## EXERCISE
The answer must consist only of the lines from the line with "Within vdW-DF, NaSnAs" to the line with "a free-standing (111)", both included, exactly as they stand below.

## Collected data entries

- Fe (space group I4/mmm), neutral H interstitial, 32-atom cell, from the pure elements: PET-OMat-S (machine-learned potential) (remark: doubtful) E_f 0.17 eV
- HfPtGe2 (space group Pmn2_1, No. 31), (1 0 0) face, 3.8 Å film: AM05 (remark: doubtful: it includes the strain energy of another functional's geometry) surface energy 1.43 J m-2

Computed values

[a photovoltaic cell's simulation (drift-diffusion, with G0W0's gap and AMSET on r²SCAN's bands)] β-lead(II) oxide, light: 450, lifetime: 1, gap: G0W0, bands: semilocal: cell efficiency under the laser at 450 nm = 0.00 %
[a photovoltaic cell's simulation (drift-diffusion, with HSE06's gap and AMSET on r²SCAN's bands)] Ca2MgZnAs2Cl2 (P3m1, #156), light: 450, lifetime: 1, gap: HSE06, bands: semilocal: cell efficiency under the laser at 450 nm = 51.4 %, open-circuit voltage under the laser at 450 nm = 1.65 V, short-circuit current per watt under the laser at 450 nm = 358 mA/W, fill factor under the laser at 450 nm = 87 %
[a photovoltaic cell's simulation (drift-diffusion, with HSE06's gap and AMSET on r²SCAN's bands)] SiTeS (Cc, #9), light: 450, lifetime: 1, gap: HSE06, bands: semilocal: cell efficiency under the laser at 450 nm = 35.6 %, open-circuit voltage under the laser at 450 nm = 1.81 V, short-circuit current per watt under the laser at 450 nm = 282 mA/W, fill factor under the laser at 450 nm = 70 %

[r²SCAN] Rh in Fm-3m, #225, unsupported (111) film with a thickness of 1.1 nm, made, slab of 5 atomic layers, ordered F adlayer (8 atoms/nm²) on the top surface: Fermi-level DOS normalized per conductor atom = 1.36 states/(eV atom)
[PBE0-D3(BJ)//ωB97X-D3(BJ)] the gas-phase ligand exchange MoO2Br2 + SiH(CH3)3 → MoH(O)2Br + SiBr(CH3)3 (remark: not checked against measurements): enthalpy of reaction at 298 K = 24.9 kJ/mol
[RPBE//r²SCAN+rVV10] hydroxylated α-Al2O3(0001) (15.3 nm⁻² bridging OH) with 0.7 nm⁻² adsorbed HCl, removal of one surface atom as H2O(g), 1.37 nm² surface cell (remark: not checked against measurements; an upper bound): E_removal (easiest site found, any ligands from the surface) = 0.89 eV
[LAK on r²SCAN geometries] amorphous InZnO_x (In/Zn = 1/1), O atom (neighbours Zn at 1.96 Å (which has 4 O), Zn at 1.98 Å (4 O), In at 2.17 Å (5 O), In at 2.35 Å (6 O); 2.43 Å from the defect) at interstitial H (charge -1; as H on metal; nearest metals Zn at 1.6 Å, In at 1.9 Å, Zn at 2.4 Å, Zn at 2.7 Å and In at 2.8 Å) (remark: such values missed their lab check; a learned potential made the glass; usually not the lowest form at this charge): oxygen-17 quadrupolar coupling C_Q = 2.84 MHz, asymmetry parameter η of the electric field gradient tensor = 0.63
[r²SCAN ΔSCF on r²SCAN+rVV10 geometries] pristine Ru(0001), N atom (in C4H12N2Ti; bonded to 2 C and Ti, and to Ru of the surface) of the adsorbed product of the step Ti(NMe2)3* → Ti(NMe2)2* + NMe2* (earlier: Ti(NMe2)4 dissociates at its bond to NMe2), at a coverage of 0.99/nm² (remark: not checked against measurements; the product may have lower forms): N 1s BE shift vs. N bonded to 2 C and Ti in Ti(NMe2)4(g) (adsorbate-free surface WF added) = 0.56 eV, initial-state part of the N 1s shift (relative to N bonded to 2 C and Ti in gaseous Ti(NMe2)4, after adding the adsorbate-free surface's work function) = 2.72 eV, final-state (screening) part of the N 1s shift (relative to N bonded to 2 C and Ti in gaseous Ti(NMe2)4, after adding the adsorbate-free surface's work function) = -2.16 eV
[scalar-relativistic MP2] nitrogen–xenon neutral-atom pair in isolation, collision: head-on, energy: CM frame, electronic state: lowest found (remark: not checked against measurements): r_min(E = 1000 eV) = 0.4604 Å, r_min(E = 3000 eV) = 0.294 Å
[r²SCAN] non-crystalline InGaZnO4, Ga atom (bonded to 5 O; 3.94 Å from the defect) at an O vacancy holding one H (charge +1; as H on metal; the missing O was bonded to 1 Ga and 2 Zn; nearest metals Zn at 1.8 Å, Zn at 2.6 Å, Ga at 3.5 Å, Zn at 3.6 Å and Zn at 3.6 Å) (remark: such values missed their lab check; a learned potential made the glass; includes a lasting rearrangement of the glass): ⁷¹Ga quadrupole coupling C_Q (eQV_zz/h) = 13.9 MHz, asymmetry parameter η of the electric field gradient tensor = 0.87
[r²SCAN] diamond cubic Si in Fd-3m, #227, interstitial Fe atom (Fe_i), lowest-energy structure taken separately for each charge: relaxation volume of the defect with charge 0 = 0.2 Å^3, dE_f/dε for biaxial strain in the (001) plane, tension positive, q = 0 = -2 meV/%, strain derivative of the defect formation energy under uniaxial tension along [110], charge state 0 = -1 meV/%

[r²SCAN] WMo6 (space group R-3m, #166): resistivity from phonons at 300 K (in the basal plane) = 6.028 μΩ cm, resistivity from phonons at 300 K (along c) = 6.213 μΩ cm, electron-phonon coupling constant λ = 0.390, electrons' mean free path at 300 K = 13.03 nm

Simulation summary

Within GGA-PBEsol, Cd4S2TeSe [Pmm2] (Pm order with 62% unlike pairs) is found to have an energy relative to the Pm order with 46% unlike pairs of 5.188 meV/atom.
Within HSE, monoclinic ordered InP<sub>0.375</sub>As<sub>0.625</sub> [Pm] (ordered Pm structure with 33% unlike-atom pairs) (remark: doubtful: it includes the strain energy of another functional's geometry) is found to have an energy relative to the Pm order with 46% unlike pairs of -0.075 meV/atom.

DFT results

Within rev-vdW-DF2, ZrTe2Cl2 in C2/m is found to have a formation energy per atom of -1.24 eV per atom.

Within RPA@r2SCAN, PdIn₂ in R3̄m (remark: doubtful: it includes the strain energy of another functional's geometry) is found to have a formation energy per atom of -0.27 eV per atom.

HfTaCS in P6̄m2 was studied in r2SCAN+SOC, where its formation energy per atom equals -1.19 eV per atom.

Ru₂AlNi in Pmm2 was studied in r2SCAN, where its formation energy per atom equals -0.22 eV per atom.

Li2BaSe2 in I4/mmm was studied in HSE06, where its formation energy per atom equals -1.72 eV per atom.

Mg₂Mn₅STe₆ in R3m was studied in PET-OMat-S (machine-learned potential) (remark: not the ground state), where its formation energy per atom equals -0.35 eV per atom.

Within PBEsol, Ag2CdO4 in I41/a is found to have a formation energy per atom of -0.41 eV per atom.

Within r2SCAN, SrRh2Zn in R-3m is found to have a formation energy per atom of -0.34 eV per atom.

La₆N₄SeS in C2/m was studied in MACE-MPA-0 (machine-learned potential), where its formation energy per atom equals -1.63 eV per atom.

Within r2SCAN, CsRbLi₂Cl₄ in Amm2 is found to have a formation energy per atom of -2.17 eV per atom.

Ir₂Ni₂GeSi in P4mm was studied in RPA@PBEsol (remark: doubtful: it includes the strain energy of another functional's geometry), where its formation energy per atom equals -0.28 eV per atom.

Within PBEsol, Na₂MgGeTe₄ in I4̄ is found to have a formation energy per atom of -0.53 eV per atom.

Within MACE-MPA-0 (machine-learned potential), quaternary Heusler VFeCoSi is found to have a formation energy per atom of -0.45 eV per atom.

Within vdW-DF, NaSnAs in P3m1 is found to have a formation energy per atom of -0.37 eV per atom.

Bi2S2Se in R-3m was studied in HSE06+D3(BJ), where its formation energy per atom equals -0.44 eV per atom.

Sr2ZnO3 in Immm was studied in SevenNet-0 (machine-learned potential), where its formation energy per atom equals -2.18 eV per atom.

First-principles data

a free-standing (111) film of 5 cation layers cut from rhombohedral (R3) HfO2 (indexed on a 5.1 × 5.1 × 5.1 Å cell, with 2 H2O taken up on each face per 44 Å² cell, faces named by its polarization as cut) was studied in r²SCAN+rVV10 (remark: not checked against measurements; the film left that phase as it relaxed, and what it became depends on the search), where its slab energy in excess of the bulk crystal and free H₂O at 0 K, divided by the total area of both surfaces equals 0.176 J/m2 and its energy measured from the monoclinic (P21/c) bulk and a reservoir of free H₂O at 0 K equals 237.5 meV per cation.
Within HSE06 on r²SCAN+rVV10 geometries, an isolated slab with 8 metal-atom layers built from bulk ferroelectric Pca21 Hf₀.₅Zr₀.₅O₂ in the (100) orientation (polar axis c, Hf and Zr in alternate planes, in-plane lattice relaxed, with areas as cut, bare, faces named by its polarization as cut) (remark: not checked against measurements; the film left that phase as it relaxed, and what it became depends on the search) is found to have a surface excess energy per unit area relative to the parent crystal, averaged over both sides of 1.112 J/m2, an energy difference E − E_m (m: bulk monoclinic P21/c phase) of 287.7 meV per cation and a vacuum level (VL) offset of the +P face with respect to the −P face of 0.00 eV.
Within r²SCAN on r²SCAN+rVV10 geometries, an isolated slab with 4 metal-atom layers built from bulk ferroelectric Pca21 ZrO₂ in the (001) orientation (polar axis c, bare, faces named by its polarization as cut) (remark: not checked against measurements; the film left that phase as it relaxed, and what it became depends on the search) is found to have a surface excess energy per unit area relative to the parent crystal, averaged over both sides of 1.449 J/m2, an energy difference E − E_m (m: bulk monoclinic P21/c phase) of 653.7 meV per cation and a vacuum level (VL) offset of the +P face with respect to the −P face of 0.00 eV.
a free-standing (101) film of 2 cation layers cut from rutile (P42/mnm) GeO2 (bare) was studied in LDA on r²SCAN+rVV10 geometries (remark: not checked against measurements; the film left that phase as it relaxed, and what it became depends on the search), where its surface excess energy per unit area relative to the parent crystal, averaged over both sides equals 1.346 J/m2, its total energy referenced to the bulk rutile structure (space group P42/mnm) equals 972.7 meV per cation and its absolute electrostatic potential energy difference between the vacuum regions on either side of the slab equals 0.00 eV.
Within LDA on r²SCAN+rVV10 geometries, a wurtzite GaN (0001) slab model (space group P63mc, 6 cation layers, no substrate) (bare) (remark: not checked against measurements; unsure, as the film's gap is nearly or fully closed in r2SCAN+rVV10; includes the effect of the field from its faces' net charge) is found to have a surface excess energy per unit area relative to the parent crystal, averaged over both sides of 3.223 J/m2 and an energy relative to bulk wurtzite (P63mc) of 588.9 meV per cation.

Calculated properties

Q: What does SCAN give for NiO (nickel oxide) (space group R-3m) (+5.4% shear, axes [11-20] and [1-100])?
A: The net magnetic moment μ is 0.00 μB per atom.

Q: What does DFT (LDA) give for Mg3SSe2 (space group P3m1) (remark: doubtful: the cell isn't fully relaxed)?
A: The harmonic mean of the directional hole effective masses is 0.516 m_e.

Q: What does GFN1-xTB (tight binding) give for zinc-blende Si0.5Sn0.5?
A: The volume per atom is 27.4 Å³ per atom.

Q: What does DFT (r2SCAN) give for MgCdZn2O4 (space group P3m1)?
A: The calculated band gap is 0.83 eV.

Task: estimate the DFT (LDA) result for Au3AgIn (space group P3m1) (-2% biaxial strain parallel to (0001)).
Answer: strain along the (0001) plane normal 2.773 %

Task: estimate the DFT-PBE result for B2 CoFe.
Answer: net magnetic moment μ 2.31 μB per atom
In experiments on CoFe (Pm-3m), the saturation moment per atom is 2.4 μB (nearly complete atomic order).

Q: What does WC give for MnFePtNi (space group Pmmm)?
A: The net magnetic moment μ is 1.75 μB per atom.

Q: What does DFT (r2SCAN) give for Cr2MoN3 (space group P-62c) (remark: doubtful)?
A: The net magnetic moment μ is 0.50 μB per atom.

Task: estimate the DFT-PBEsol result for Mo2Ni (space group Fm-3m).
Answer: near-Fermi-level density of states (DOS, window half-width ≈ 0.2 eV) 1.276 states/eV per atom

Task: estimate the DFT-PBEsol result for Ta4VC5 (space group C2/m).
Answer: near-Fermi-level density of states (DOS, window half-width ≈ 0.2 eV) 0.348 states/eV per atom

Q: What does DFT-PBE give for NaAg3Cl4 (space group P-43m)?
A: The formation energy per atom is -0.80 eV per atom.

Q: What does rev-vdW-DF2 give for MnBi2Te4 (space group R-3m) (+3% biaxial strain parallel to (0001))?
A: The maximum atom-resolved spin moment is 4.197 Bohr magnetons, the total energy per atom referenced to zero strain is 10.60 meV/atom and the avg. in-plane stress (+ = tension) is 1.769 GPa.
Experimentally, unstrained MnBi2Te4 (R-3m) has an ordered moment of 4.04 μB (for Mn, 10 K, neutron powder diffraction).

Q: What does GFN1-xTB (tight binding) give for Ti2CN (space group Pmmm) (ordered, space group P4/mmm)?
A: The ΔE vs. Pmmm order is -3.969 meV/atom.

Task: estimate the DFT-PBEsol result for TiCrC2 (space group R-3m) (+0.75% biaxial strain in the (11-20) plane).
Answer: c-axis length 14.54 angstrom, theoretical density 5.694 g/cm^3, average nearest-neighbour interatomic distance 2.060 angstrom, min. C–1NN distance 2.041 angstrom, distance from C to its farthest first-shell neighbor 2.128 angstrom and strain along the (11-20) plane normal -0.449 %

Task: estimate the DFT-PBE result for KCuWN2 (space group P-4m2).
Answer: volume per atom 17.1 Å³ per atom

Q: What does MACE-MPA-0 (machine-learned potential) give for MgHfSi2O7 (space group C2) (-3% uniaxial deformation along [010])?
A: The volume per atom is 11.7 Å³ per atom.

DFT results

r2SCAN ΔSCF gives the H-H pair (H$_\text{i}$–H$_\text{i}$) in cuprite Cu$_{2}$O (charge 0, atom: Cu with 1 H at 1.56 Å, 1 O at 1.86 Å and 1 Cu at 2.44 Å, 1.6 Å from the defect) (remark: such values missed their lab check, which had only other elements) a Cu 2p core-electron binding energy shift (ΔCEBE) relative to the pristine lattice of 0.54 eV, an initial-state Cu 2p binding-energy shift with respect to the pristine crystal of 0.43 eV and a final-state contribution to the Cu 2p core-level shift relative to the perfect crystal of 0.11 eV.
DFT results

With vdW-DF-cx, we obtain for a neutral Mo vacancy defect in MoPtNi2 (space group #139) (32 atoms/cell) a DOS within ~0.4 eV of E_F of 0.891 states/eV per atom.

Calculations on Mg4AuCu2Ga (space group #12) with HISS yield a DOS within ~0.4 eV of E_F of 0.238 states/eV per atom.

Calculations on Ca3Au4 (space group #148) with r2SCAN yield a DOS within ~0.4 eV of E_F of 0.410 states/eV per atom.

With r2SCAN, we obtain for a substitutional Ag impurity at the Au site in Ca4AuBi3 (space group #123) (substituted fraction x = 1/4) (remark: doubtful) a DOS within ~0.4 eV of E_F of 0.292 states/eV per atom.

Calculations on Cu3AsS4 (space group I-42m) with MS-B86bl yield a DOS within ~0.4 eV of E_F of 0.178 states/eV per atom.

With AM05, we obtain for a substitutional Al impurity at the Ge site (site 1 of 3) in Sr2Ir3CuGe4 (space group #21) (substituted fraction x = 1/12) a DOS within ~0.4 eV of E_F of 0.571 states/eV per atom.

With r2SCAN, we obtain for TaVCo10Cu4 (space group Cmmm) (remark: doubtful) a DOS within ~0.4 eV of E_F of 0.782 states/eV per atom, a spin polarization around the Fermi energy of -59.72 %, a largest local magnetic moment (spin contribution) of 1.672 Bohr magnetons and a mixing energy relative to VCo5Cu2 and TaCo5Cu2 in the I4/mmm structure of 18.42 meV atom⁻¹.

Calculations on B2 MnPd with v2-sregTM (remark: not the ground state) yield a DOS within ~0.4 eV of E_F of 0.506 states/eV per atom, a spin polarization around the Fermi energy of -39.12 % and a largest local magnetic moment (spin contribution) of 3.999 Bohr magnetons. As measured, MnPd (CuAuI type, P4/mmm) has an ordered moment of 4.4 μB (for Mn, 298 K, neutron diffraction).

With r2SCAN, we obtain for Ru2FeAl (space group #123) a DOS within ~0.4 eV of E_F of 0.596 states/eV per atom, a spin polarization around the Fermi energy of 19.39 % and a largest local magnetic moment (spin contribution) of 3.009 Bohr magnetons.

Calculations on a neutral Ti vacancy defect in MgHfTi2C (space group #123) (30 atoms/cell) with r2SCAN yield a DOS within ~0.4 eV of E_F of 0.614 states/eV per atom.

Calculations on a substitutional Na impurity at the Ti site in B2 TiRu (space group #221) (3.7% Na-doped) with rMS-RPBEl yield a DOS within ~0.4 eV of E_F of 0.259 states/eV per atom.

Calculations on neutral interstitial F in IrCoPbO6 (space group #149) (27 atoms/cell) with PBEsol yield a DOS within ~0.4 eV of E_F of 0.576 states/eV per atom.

## OUTPUT FOR THIS TASK
Within vdW-DF, NaSnAs in P3m1 is found to have a formation energy per atom of -0.37 eV per atom.

Bi2S2Se in R-3m was studied in HSE06+D3(BJ), where its formation energy per atom equals -0.44 eV per atom.

Sr2ZnO3 in Immm was studied in SevenNet-0 (machine-learned potential), where its formation energy per atom equals -2.18 eV per atom.

First-principles data

a free-standing (111) film of 5 cation layers cut from rhombohedral (R3) HfO2 (indexed on a 5.1 × 5.1 × 5.1 Å cell, with 2 H2O taken up on each face per 44 Å² cell, faces named by its polarization as cut) was studied in r²SCAN+rVV10 (remark: not checked against measurements; the film left that phase as it relaxed, and what it became depends on the search), where its slab energy in excess of the bulk crystal and free H₂O at 0 K, divided by the total area of both surfaces equals 0.176 J/m2 and its energy measured from the monoclinic (P21/c) bulk and a reservoir of free H₂O at 0 K equals 237.5 meV per cation.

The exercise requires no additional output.